• **Task requirements**:
Go through the Higashi forum thread and list each file name, with its extension, that appears in it, as well as every function or command-line tool named there for getting a GPU.

• **Given passage**:
§ §

Here is my conda env:

higashi.txt

Unrelated but maybe useful for you: I had to force the cuda device to be zero in get_free_gpu() to be used in a Slurm cluster. It oddly kept switching to GPU 1 when only a GPU was requested (GPU 0) - blocking execution.

ruochiz commented 8 months ago

Hum. I'm guessing it might due to some numpy autobroadcasting issue. Could you try to replace that line of code in Higashi_wrapper.py from to_neighs = np.array(to_neighs)[:-1] to to_neighs = np.array(to_neighs, dtype='object')[:-1] and see if that will fix the error? If so I'll update the repo accordingly. Thanks!

And regarding the gpu error. Thanks for letting me know. I think it's likely because I use nvidia-smi in command line to get the gpu with the largest available gpu mem. For machines on slurm, it's possible that even if you are assigned with gpu:0, nvidia-smi still returns other available gpus, and they happen to have slightly more gpu memory. I'll think of something to fix it.

GMFranceschini commented 7 months ago

Thank you! I confirm that the fix worked. Now training is running, and I am no longer observing the error.

Also, you are right about the GPU; that is exactly what is happening in our case, as we have 2 GPU nodes together. Unfortunately, I am encountering some problems in training on the Slurm cluster via GPU; namely, the step of training for imputation gets stuck at never progresses. I will investigate this further, as everything works locally on my GPU.

ruochiz commented 7 months ago

Thanks for the confirmation!

§ §

• **Data segment**:
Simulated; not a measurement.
{"formula": "CaFeTeO6", "space_group": "P-31c", "property": "phonon spectrum", "method": {"name": "harmonic phonons by finite displacements in r²SCAN+U", "program": "The DFT code for the forces and phonopy 4.13 for the interpolation, with our own scripts for the force constants and sums", "known_error": "In our tests of r²SCAN on magnetic insulators, mostly with a U, the highest optical frequency at Γ, without any longitudinal shift, was typically 1% from the measured one and at worst 35% (17 crystals), and the entropy, which lacks the spins' part, up to 22% too low (4)."}, "notes": ["The force constants are from frozen waves at 6 distinct wavevectors, on a superlattice that is at least 10 Å across.", "Its magnetic state has less symmetry than its space group, as has any distortion that comes with it, which can split modes, and where it makes two kinds of one named point, the softer is listed.", "The LO–TO splitting is from Born charges and ε∞ found by perturbation theory with PBEsol+U, on the crystal as relaxed in PBEsol+U, with a U of 3.5 eV on Fe, so the longitudinal modes and the highest frequency are less sure than the rest.", "The optical frequencies at Γ are without the shift of the longitudinal modes.", "The sums over the modes are given whether or not the crystal survives to each temperature, and leave out anharmonicity, thermal expansion and the spins' part.", "An instability between the calculated wavevectors could be missed, as could a weak one to a uniform strain.", "The Debye temperature is that of a Debye spectrum with the same mean frequency, and can lie far from the usual one, which rests on the sound waves.", "The dispersion's lines are in the reciprocal axes of the conventional cell, and run from Γ up to the wave that doubles the primitive cell. A point with * is interpolated, which is least sure for the lowest branches, and can make a real mode imaginary. At ζ = 0 the longitudinal modes have their shift for that direction. The moments make some equivalent directions unlike. Each line is only one of those, and its indices don't say which.", "The values leave out spin–orbit coupling.", "The remaining notes are on the crystal's structure and ground state.", "In our tests on oxides, the gap in r²SCAN with a U missed measured ones by 0.5 eV on average, and was about as often too wide as too narrow.", "r²SCAN+U can choose the wrong magnetic order, or give one to a crystal that really has none."], "caution": "Some of these results are doubtful; see the notes after them.", "structure": {"cell": {"a": 5.108, "c": 10.097}, "sites": [["Ca", "2b", 0, 0, 0], ["Fe", "2c", "1/3", "2/3", 0.25], ["Te", "2d", "2/3", "1/3", 0.25], ["O", "12i", -0.0032, 0.3707, 0.1438]], "relaxed_in": "r²SCAN+U (U = 2.5 eV on Fe)", "starting_structure": "a calculated one from the Alexandria database"}, "values": {"has_imaginary_modes": false, "highest_frequency_cm-1": 735, "optical_frequencies_at_gamma_cm-1": [70, 75, 112, 161, 164, 167, 171, 176, 180, 190, 210, 211, 221, 239, 242, 259, 269, 271, 282, 304, 314, 315, 329, 339, 340, 357, 362, 410, 412, 413, 422, 426, 439, 514, 517, 553, 554, 566, 576, 578, 582, 592, 595, 621, 663, 671, 672, 701, 723, 724, 725], "highest_longitudinal_frequency_at_gamma_cm-1": 735, "frequencies_at_zone_boundary_cm-1": {"M": [45, 75, 88, 103, 123, 143, 145, 162, 165, 181, 184, 196, 201, 204, 228, 231, 240, 247, 249, 264, 270, 287, 289, 299, 302, 308, 335, 338, 348, 359, 382, 382, 433, 436, 481, 484, 541, 543, 565, 565, 577, 585, 586, 590, 611, 617, 620, 623, 667, 675, 708, 715, 724, 735], "A": [47, 47, 51, 51, 78, 78, 165, 165, 172, 172, 183, 183, 200, 200, 230, 230, 240, 240, 251, 251, 297, 297, 311, 311, 322, 322, 341, 341, 359, 359, 411, 411, 419, 419, 436, 436, 516, 516, 554, 554, 577, 577, 581, 581, 593, 593, 663, 663, 672, 672, 721, 721, 725, 725], "L": [76, 76, 84, 84, 130, 130, 161, 161, 171, 171, 186, 186, 205, 205, 230, 230, 240, 240, 259, 259, 276, 276, 298, 298, 304, 304, 336, 336, 355, 355, 382, 382, 434, 434, 485, 485, 542, 542, 566, 566, 579, 579, 584, 584, 617, 617, 622, 622, 671, 671, 711, 711, 730, 730]}, "dispersion_cm-1": {"(ζ, 0, 0)": {"ζ = 0": [0, 0, 0, 70, 75, 112, 161, 164, 167, 171, 176, 180, 202, 210, 211, 225, 239, 241, 259, 270, 271, 282, 313, 315, 329, 330, 339, 340, 361, 362, 410, 413, 420, 422, 426, 439, 517, 553, 554, 564, 566, 578, 582, 590, 595, 621, 635, 663, 672, 677, 701, 723, 725, 735], "ζ = 1/4*": [45, 58, 70, 91, 108, 130, 150, 156, 165, 166, 170, 180, 184, 204, 219, 226, 236, 245, 256, 271, 290, 291, 295, 310, 325, 330, 331, 337, 342, 354, 405, 406, 424, 432, 457, 463, 543, 547, 552, 571, 574, 578, 584, 588, 598, 620, 630, 639, 670, 675, 705, 719, 724, 735], "ζ = 1/2": [45, 75, 88, 103, 123, 143, 145, 162, 165, 181, 184, 196, 201, 204, 228, 231, 240, 247, 249, 264, 270, 287, 289, 299, 302, 308, 335, 338, 348, 359, 382, 382, 433, 436, 481, 484, 541, 543, 565, 565, 577, 585, 586, 590, 611, 617, 620, 623, 667, 675, 708, 715, 724, 735]}, "(ζ, ζ, 0)": {"ζ = 0": [0, 0, 0, 70, 75, 112, 161, 164, 167, 171, 176, 181, 198, 211, 211, 223, 239, 255, 259, 270, 271, 282, 313, 315, 325, 329, 340, 343, 360, 362, 410, 413, 418, 422, 438, 439, 517, 552, 553, 560, 570, 578, 582, 590, 595, 621, 629, 663, 672, 675, 704, 723, 725, 733], "ζ = 1/3*": [94, 95, 113, 125, 131, 132, 141, 152, 154, 164, 192, 197, 201, 208, 217, 221, 227, 241, 257, 258, 275, 279, 297, 308, 320, 323, 331, 335, 358, 367, 409, 416, 436, 442, 481, 482, 531, 532, 564, 566, 579, 580, 589, 596, 606, 611, 617, 625, 670, 672, 712, 718, 723, 732], "ζ = 1/2": [73, 81, 88, 108, 119, 141, 154, 162, 169, 176, 189, 194, 198, 224, 225, 231, 235, 242, 262, 272, 278, 279, 280, 292, 294, 300, 359, 368, 368, 375, 412, 419, 436, 447, 459, 473, 539, 541, 557, 565, 572, 573, 591, 592, 606, 620, 620, 630, 668, 673, 711, 721, 723, 729]}, "(0, 0, ζ)": {"ζ = 0": [0, 0, 0, 70, 75, 112, 163, 164, 167, 171, 176, 190, 194, 211, 221, 226, 239, 242, 259, 269, 271, 304, 309, 314, 315, 329, 340, 342, 357, 362, 410, 412, 415, 422, 434, 439, 514, 517, 553, 555, 576, 578, 582, 583, 592, 595, 662, 663, 671, 672, 714, 723, 724, 725], "ζ = 1/4*": [25, 26, 41, 64, 68, 103, 164, 164, 168, 175, 175, 188, 196, 207, 225, 230, 236, 246, 254, 257, 285, 306, 307, 314, 316, 327, 341, 342, 358, 361, 411, 412, 416, 421, 434, 438, 515, 516, 553, 555, 576, 578, 581, 582, 593, 594, 662, 663, 671, 672, 717, 723, 724, 726], "ζ = 1/2": [47, 47, 51, 51, 78, 78, 165, 165, 172, 172, 183, 183, 200, 200, 230, 230, 240, 240, 251, 251, 297, 297, 311, 311, 322, 322, 341, 341, 359, 359, 411, 411, 419, 419, 436, 436, 516, 516, 554, 554, 577, 577, 581, 581, 593, 593, 663, 663, 672, 672, 721, 721, 725, 725]}}, "density_of_states": {"bin_width_cm-1": 40, "percent_of_modes": [0, 3, 5, 6, 9, 8, 7, 8, 7, 3, 6, 4, 1, 4, 11, 6, 4, 3, 4]}, "mean_frequency_cm-1": 380, "mean_frequency_by_element_cm-1": {"Ca": 194, "Fe": 301, "Te": 240, "O": 447}, "debye_temperature_of_the_mean_frequency_K": 728, "widest_gap_cm-1": 24, "branch_groups": [{"branches": 30, "range_cm-1": [0, 375], "kinetic_energy_percent": {"O": 48, "Ca": 20, "Te": 16, "Fe": 16}}, {"branches": 20, "range_cm-1": [382, 677], "kinetic_energy_percent": {"O": 89}}, {"branches": 4, "range_cm-1": [701, 735], "kinetic_energy_percent": {"O": 92}}], "zero_point_energy_meV_per_atom": 70.6, "vibrational_free_energy_meV_per_atom": {"50 K": 70, "100 K": 69, "200 K": 61, "298 K": 46, "600 K": -35, "1000 K": -198}, "vibrational_entropy_J_per_K_mol_atoms": {"50 K": 1.0, "100 K": 4.1, "200 K": 11.4, "298 K": 18.0, "600 K": 32.7, "1000 K": 44.8}, "isochoric_heat_capacity_J_per_K_mol_atoms": {"50 K": 2.4, "100 K": 7.0, "200 K": 14.3, "298 K": 18.5, "600 K": 22.9, "1000 K": 24.2}, "isochoric_specific_heat_at_298_K_J_per_g_K": 0.522, "mean_on_site_force_constant_N_per_m": {"Ca": 99, "Fe": 383, "Te": 694, "O": 221}, "rms_displacement_along_one_axis_at_298_K_Å": {"Ca": 0.088, "Fe": 0.072, "Te": 0.068, "O": 0.088}, "rms_displacement_along_one_axis_at_0_K_Å": {"Ca": 0.049, "Fe": 0.038, "Te": 0.031, "O": 0.056}, "rms_displacement_by_axis_at_298_K_Å": {"Ca": {"c": 0.079, "perpendicular to c": 0.092}, "Fe": {"c": 0.085, "perpendicular to c": 0.065}, "Te": {"c": 0.078, "perpendicular to c": 0.061}, "O": {"c": 0.092, "perpendicular to c": 0.085}}}, "ground_state": {"method": "r²SCAN+U", "program": "dft", "energy_above_hull_meV_per_atom": 34, "magnetic_order": "ferromagnetic", "kind_of_order_is_decided_in_this_method": false}, "notes_on_the_results": {"notes": ["Force constants that were fitted to randomly displaced supercells do give a clearly imaginary mode, which these waves may have missed.", "The zone's boundary is listed only where a wave doubles the cell. The softest mode there has 49% of its kinetic energy on Te, 20% on Ca, 19% on O and 12% on Fe. Ca moves furthest.", "The forces are those of its calculated ferromagnetic order at 0 K.", "The remaining notes are on the crystal's structure and ground state.", "The magnetic order is undecided, since the lowest states are too close to rank with confidence.", "The gap depends on the order: in r²SCAN+U and on the same k-points, another state, with opposed spins and no net moment, has a gap that is 0.14 eV wider.", "A distortion to a lower symmetry strains the crystal by up to 2.5% and shifts atoms by up to 0.07 Å, which is averaged out in the structure that is given."]}, "run_times": {"this_property": ["r²SCAN+U single point, 134 runs (spin-polarised): from 23 s (18 atoms, 240 k-points) to 5.1 min (36 atoms, 120 k-points) on 16 vCPUs, summing to 3.9 h.", "PBEsol+U single point, 12 runs (18 atoms, spin-polarised): from 7 s (24 k-points, light settings) to 27 s (42 k-points) on 4 vCPUs, summing to 3.3 min.", "PBEsol+U single point, 2 runs (18 atoms, 192 k-points, spin-polarised): 19 to 20 s each on 16 vCPUs.", "PBEsol+U search for the lowest filling of the orbitals, 2 runs (18 atoms, 12 k-points, spin-polarised, light settings): 5 to 23 s each on 4 vCPUs.", "PBEsol+U relaxation (18 atoms, 108 k-points, spin-polarised, 9 steps): 28 s on 16 vCPUs (Intel Xeon).", "PBEsol+U single point with band energies, 2 runs (18 atoms, 192 k-points, spin-polarised): 20 s (bands at 10 k-points) and 42 s (bands at 150 k-points) on 16 vCPUs (Intel Xeon).", "PBEsol+U DFPT permittivity and Born charges with their ground state (18 atoms, 192 k-points, further k-points of its own for the field's response, spin-polarised): 89 s on 16 vCPUs (AMD EPYC).", "phonopy, phonon spectrum and thermal properties from given force constants (18 atoms): 7 s on 4 vCPUs (AMD EPYC).", "phonopy, phonon density of states from given force constants (18 atoms): 4 s on 4 vCPUs (AMD EPYC).", "phonopy, phonon dispersion from given force constants (18 atoms): 2 s on 4 vCPUs (AMD EPYC).", "Together these used 63 vCPU-hours."]}}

§ §

• **Answer to the problem**:
- higashi.txt
- Higashi_wrapper.py
- get_free_gpu()
- nvidia-smi